Required action:
Determine how many lines in the listing that follows include "symmetry". Answer only with that number.

*** Data supplied Section Begins ***

Q: What does RPBE give for O2 Si1 [P3$_{1}$21, trigonal] (α-quartz type, equibiaxial tensile strain in the (10-10) plane, relaxed along the plane normal)?
A: The mean in-plane true stress (at 18.5% biaxial strain) is 29.3 GPa.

Computed values

DFT (r2SCAN) run on Hf2VTe6 (C2/m), two-dimensional crystal, 2L finished: spin polarisation near the Fermi level = 53.21 %, largest spin moment on one atom = 1.925 μB
hybrid DFT (HSE06) run on MgZr2In (P4/mmm), Pb substituting for Mg, 1 in 8 finished: density of states within about 0.4 eV of the Fermi level = 0.644 states/eV per atom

Calculated properties

- ScMn6P4 in P-6m2: DFT-r2SCAN ρλ along the worst axis 39.4 ×10⁻¹⁶ Ω m²
- V3CrIr4 in Cmmm: DFT-r2SCAN ρλ along the worst axis 13.8 ×10⁻¹⁶ Ω m², spin polarization of the current 6 %
- Pt5CdGe in P4/mmm: DFT-r2SCAN ρλ along the worst axis 10.4 ×10⁻¹⁶ Ω m²
- Ba3BiSn2O9 in P-3m1: DFT-r2SCAN ρλ along the worst axis 191 ×10⁻¹⁶ Ω m²
- La2Ru2Cu in Immm: DFT-r2SCAN ρλ along the worst axis 24.6 ×10⁻¹⁶ Ω m²
- AgAu2 in Pnma: DFT-r2SCAN ρλ along the worst axis 12.8 ×10⁻¹⁶ Ω m²
- BaSr3Zn in C2/m: DFT-r2SCAN ρλ along the worst axis 87.9 ×10⁻¹⁶ Ω m², spin polarization of the current -57 %
- Sc3Rh2PdSn3 in P-62m: DFT-r2SCAN ρλ along the worst axis 55.1 ×10⁻¹⁶ Ω m²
Calculations on Hf2S [P-3m1] with r2SCAN yield a volume of 19.3 Å³/atom.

Calculated properties

formula	space group	case	method	remark	result
Ag$_2$InAsTe$_4$	#82	P substitutional on As, on 1 of 4 sublattice sites	PBEsol	-	calculated largest energy gap near the Fermi level 0.364 eV; calculated E$_{LUMO}$ − E$_{HOMO}$ 0.364 eV
PdNi4	C2/m	(100) surface, 10.8 Å film	PBEsol	-	mean nearest-neighbor separation 2.408 Å; height difference between the highest and lowest nuclei in the film 9.627 Å; shortest interatomic contact 2.332 Å
TaNiSi	#62	(100) slab, 9.2 Å thin film	PBEsol	-	γ$_{surf}$ 3.2 J/m²
BaLa$_5$Sb$_6$	#12	(010) slab, 20.8 Å thin film	r2SCAN	doubtful: the cells may differ in a second way, such as a distortion that only some of them made, so their differences needn't come from the stated change	DOS near E$_F$ (about ±0.2 eV) 0.261 states/eV per atom
HgZn4SSe4	F222	-	HSE06	-	median of the optical transition energies 6.272 eV
Zn$_3$Al$_5$	#166	-	PBEsol	-	bulk elastic modulus 84 GPa
KIn2ClBr2	I4/mmm	(110) surface, 9.6 Å film	HSE06	-	ionization potential 4.9 eV
Sr4Ti3O10	I4/mmm	Y substituting for Sr (9-fold site), 25% Y	TASK	doubtful	total spin magnetic moment of the cell 0.360 μ_B; maximum site-projected spin moment 0.178 μ_B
First-principles data

r2SCAN+U run on Cs2LiCu3F12 (R-3m) finished: highest magnetic moment on any atom = 1.21 μ_B, μ_0M_s = 0.00 T, energy by which FM order is favored over the best competing order = -70 meV per magnetic atom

formula & space group & theory & unit cell dimension a [Å] & unit-cell parameter b [Å] & c lattice constant [Å] & volumetric mass density [g/cm³] & mean nearest-neighbour distance [Å] & mean nearest-neighbour (NN) distance of niobium for a coordination number of 8 [Å] \\
\hline
NbWMo4 & P-1 & r2SCAN & 3.175 & 5.266 & 6.353 & 11.40 & 2.729 & 2.770 \\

| crystal | symmetry | method | enthalpy of formation [eV/atom] |
|---|---|---|---|
| Mg5ZnSSe5 | Pm | GGA-PBE | -1.17 |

Computed values

crystal	symmetry	case	theory	remark	net magnetization [Bohr magnetons per atom]	experiment
MnNi3Ga2	P-3m1	-	HSE06 hybrid DFT	-	1.01	-
L12 VPd3	-	+2.4% (111) biaxial strain, out-of-plane dimension fixed	HSE06 hybrid DFT	not the ground state	0.47	-
triclinic Cs2PuBr3Cl3	#1	-	TM	-	0.44	-
trigonal Mg2EuAs2	#164	-	r2SCAN meta-GGA	-	1.40	-
K2CoF2Br2	C2/m	-	optB88-vdW	-	0.43	-
VMoTaO6	P42nm	-	HSE06 hybrid DFT	not the ground state	0.44	-
VPb2I6	C2/m	-	rVV10	-	0.33	-
L12 PtNi3	Pm-3m	-	HSE06 hybrid DFT	-	0.72	saturation moment per atom 0.38 μB (Cu3Au type (L1_2), ordered, annealed, ordered; extrapolated to 0 K)
VPd2Pt	P4/mmm	-	revTPSS	-	0.30	-
monoclinic CoPt2	#12	-	r2SCAN meta-GGA	-	0.92	-
orthorhombic TiFe2Co2Au	#44	-1% (001) biaxial strain	rev-vdW-DF2	doubtful	1.05	-
D022-Mn3Ga	I4/mmm	-2% uniaxial strain along [001]	DFT-LDA	-	0.45	unstrained Mn3Ga (D0_22, I4/mmm): saturation moment per atom 0.1 μB
trigonal CrZrAs2	#164	-	DFT-LDA	-	0.00	-
trigonal VWSe3Te	#156	keeping the NbWSe3Te lattice	PBEsol+SOC	-	0.14	-
rhombohedral TaIrCoAl	#160	-3% (110) biaxial strain	r2SCAN meta-GGA	-	0.00	-
orthorhombic YMoO3	#62	+1.2% [001] uniaxial strain	r2SCAN meta-GGA	not the ground state	0.60	-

Calculated properties

At the DFT (PBEsol) level, hcp Fe shows a Debye temperature from elastic constants of 714.9 K. Experimentally, Fe (Im-3m) has a Debye temperature of 453 K (calorimetric, fitted to heat capacity curve).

trigonal ordered Cd0.5Zn0.5S [P3m1, trigonal]
functional: TPSS
remark: doubtful: it includes the strain energy of another functional's geometry
structural energy difference relative to the P63mc form: -0.32 meV per atom

monoclinic BaPdO3 [C2/m, monoclinic]
functional: OFR2
structural energy difference relative to the P63mc form: -0.62 meV per atom

hexagonal CaAuAs [P-62m, hexagonal]
functional: r²SCAN
remark: doubtful: it includes the strain energy of another functional's geometry
structural energy difference relative to the P63mc form: 64.38 meV per atom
{"compound": "clean, distorted cubic TaN(100) surface", "system": "surface Ta atom (bonded to 5 N, and to O of the adsorbate; 0.7 Å below the adsorbate-free surface's top heavy atom; one of 2 alike) beside intact adsorbed hexafluoroacetylacetone (enol), adsorbate coverage of 0.65 per nm²", "method": "RPBE ΔSCF on r²SCAN+rVV10 geometries", "remark": "its lab check passed, but had no case like this; the thin slab distorts; the surface is metastable, as it has a lower form; the slab is probably too thin, so it may be 0.4 eV off; its calibration, in a metal, may not carry over", "Ta 4f7/2 binding energy (referenced to the Fermi level, calibrated to one measured line) [eV]": 23.93}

We ran PBE0-D3(BJ)//ωB97X-D3(BJ) on the reaction GaH3(AsH3)(g) → GaH3(g) + AsH3(g) (remark: not checked against measurements) and found that its bond dissociation energy at 0 K is 0.43 eV. We ran B2GP-PLYP-D3(BJ)//ωB97X-D3(BJ) on the gas-phase dissociation NHiPr → NiPr + H (parent molecule: isopropylaminyl radical) (remark: not checked against measurements) and found that its bond dissociation energy at 0 K is 3.57 eV. We ran ωB97M-V//ωB97X-D3(BJ) on the reaction InF2(g) → InF(g) + F(g) (remark: not checked against measurements) and found that its bond dissociation energy at 0 K is 2.55 eV. We ran ωB97M-V//ωB97X-D3(BJ) on the gas-phase dissociation PHMe2 → PMe2 + H (remark: not checked against measurements) and found that its bond dissociation energy at 0 K is 3.39 eV. When the gas-phase dissociation MnCp(NH2) → MnCp + NH2 is calculated with r2SCAN-D4//ωB97X-D3(BJ) (remark: not checked against measurements), the bond dissociation energy at 0 K is 3.08 eV. When the gas-phase dissociation Mo(C4H6)(CO)2 → Mo(CO)2 + 1,3-C4H6 (ligand: butadiene) is calculated with ωB97M-V//ωB97X-D3(BJ) (remark: not checked against measurements; a ground state's spin is unsure), the bond dissociation energy at 0 K is 2.97 eV. We ran CCSD(T)//ωB97X-D3(BJ) on the reaction CH2OH(g) → CH2(g) + OH(g) (parent molecule: hydroxymethyl radical) (remark: not checked against measurements) and found that its bond dissociation energy at 0 K is 4.49 eV. When the gas-phase dissociation P(OEt)2 → P(OEt) + OEt is calculated with PBE0-D3(BJ)//ωB97X-D3(BJ) (remark: not checked against measurements; a structure keeps a stray imaginary mode), the bond dissociation energy at 0 K is 3.40 eV. We ran ωB97M-V//ωB97X-D3(BJ) on the gas-phase dissociation IrCp(N2) → IrCp + N2 (remark: not checked against measurements) and found that its bond dissociation energy at 0 K is 1.37 eV. We ran CCSD(T)//ωB97X-D3(BJ) on the gas-phase dissociation GaMe2(iPr) → GaMe(iPr) + CH3 (remark: not checked against measurements) and found that its bond dissociation energy at 0 K is 3.24 eV. When the reaction CHFBr2(g) → CHFBr(g) + Br(g) is calculated with B2GP-PLYP-D3(BJ)//ωB97X-D3(BJ) (remark: not checked against measurements), the bond dissociation energy at 0 K is 2.69 eV. When the gas-phase dissociation PF3 → PF2 + F is calculated with B2GP-PLYP-D3(BJ)//ωB97X-D3(BJ) (remark: not checked against measurements), the bond dissociation energy at 0 K is 5.52 eV. We ran B2GP-PLYP-D3(BJ)//ωB97X-D3(BJ) on the gas-phase dissociation ZnH(OtBu) → Zn(OtBu) + H (remark: not checked against measurements) and found that its bond dissociation energy at 0 K is 3.36 eV. When the reaction MnOCl(g) → MnO(g) + Cl(g) is calculated with CCSD(T)//ωB97X-D3(BJ) (remark: not checked against measurements), the bond dissociation energy at 0 K is 3.72 eV. We ran B2GP-PLYP-D3(BJ)//ωB97X-D3(BJ) on the gas-phase dissociation GeHBr → GeH + Br (remark: not checked against measurements) and found that its bond dissociation energy at 0 K is 3.45 eV. When the gas-phase dissociation InHMeCl → InHMe + Cl is calculated with ωB97M-V//ωB97X-D3(BJ) (remark: not checked against measurements), the bond dissociation energy at 0 K is 4.29 eV.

Within r²SCAN, CdTe (F$\bar{4}$3m, No. 216) ((111)[1$\bar{1}$0] shear loading, all other σ$_{ij}$ = 0) is found to have a shear modulus (at small strain) of 10.5 GPa.
Within r²SCAN, Cu (Fm$\bar{3}$m, No. 225) ((111)[$\bar{1}$$\bar{1}$2] shear loading, all other σ$_{ij}$ = 0) is found to have a shear modulus (at small strain) of 38 GPa.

[SevenNet-0 (machine-learned potential)] LaIrSi3 (I4mm): volume = 18.4 Å³/atom [measured: volume 18.04 Å³/atom (diffraction)]
[PBEsol] ZnIn2S4 (I41/amd): lattice constant a = 7.488 Å, lattice constant c = 10.57 Å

r2SCAN+rVV10 predicts that CoRbO$_{2}$ (Cmce) has an atomic volume of 17 Å^3/atom.
r²SCAN gives K2RuO4 (C2/m) an atomic volume of 18 Å^3/atom.
When GaMg2Li (Fm-3m) is measured, the volume is 17.72 Å³/atom (diffraction). GGA-PBE gives GaMg$_{2}$Li (Fm-3m) an atomic volume of 19 Å^3/atom.
r2SCAN+rVV10 predicts that CuBa$_{3}$Ge$_{5}$ (P31m) has an atomic volume of 27 Å^3/atom.
r²SCAN gives InTlRb$_{2}$H$_{4}$ (C2/m) an atomic volume of 24 Å^3/atom.
r²SCAN predicts that MgLaAs$_{2}$ (P4/nmm) (NM calculation) has an atomic volume of 24 Å^3/atom.
r²SCAN predicts that AlMgNaO$_{3}$ (C2/m) has an atomic volume of 9 Å^3/atom.
r²SCAN predicts that MgH$_{5}$B (I-4) has an atomic volume of 11 Å^3/atom.
r²SCAN predicts that Bi$_{5}$Ba$_{3}$O$_{12}$ (P1) has an atomic volume of 17 Å^3/atom.
r2SCAN+rVV10 gives Hg$_{2}$Pt$_{2}$Cs (I4/mmm) an atomic volume of 25 Å^3/atom.
r²SCAN predicts that Cu$_{2}$Pt$_{5}$Mn$_{3}$ (P4/m) has an atomic volume of 14 Å^3/atom.
r²SCAN predicts that K4VP2I2 (P42/m) has an atomic volume of 43 Å^3/atom.
r2SCAN+rVV10 predicts that calcium chloride iodide (P3m1) has an atomic volume of 33 Å^3/atom.
r²SCAN predicts that OsV$_{6}$Si (Pm-3) has an atomic volume of 13 Å^3/atom.
Experiment gives Co2As2O7 (P-1) a volume of 11.81 Å³/atom (295 K, diffraction). r2SCAN+U gives Co$_{2}$As$_{2}$O$_{7}$ (P1) an atomic volume of 13 Å^3/atom.
r2SCAN+rVV10 gives PbAuCs$_{3}$Ge$_{3}$ (P2$_{1}$/m) an atomic volume of 37 Å^3/atom.
When ReSi (P213) is measured, the volume is 13.61 Å³/atom (diffraction). r²SCAN predicts that rhenium monosilicide (P2$_{1}$3) has an atomic volume of 14 Å^3/atom.
r²SCAN predicts that lead indium tantalate (P2$_{1}$/c) has an atomic volume of 14 Å^3/atom.
Measurements on FeCaSi2O6 (C2/c) find a volume of 11.27 Å³/atom (297 K, diffraction). r²SCAN gives hedenbergite (FeCaSi$_{2}$O$_{6}$) an atomic volume of 11 Å^3/atom.
r2SCAN+rVV10 predicts that potassium diiodoargentate (Pna2$_{1}$) has an atomic volume of 37 Å^3/atom.
Experimentally, Au3Mg (Cmcm) has a volume of 16.92 Å³/atom (diffraction). r²SCAN gives Au$_{3}$Mg (Pm-3m) an atomic volume of 17 Å^3/atom.
r2SCAN+rVV10 predicts that NiLaSb$_{2}$ (P4/nmm) has an atomic volume of 24 Å^3/atom.
r²SCAN gives Ni$_{2}$Y$_{2}$CaSi$_{4}$ (I4$_{1}$/amd) an atomic volume of 19 Å^3/atom.
In the lab, BaLa2PtO5 (P4/mbm) shows a volume of 15.73 Å³/atom (diffraction). GGA-PBE predicts that BaLa2PtO5 (P4/mbm) has an atomic volume of 16 Å^3/atom.
r²SCAN gives CoSr$_{4}$O$_{5}$ (P2$_{1}$/m) an atomic volume of 16 Å^3/atom.
r²SCAN predicts that V$_{2}$LiB$_{6}$ (P6/mmm) has an atomic volume of 8 Å^3/atom.
r2SCAN+U gives FeZnO$_{3}$ (R3) an atomic volume of 10 Å^3/atom.
r2SCAN+D4 predicts that Mo3PoTe5 (P31m) has an atomic volume of 27 Å^3/atom.
GGA-PBE predicts that TiMn2Si6 (C222) has an atomic volume of 12 Å^3/atom.
r2SCAN+D4 predicts that SOF2 (P21) has an atomic volume of 16 Å^3/atom.
GGA-PBE gives strontium hexafluorosilicate (P4/mnc) an atomic volume of 17 Å^3/atom.
r²SCAN predicts that Pb$_{2}$TlSbTe$_{4}$ (Cmmm) has an atomic volume of 35 Å^3/atom.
DFT results

LaNiSb in P63/mmc by PBE -> D_calc 7.37 g/cm3, decomposition energy ΔEd (compound minus competing phases) -25 meV/atom, E_coh per atom 4.77 eV atom⁻¹, electronic density of states at the Fermi level N(EF) 0.38 per eV per atom
LaMnRuGe₂ (lanthanum manganese ruthenium germanide) in P4/nmm by r2SCAN -> D_calc 7.54 g/cm3, decomposition energy ΔEd (compound minus competing phases) -13 meV/atom, E_coh per atom 4.95 eV atom⁻¹, electronic density of states at the Fermi level N(EF) 0.32 per eV per atom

*** Data supplied Section Ends ***

Answer:
2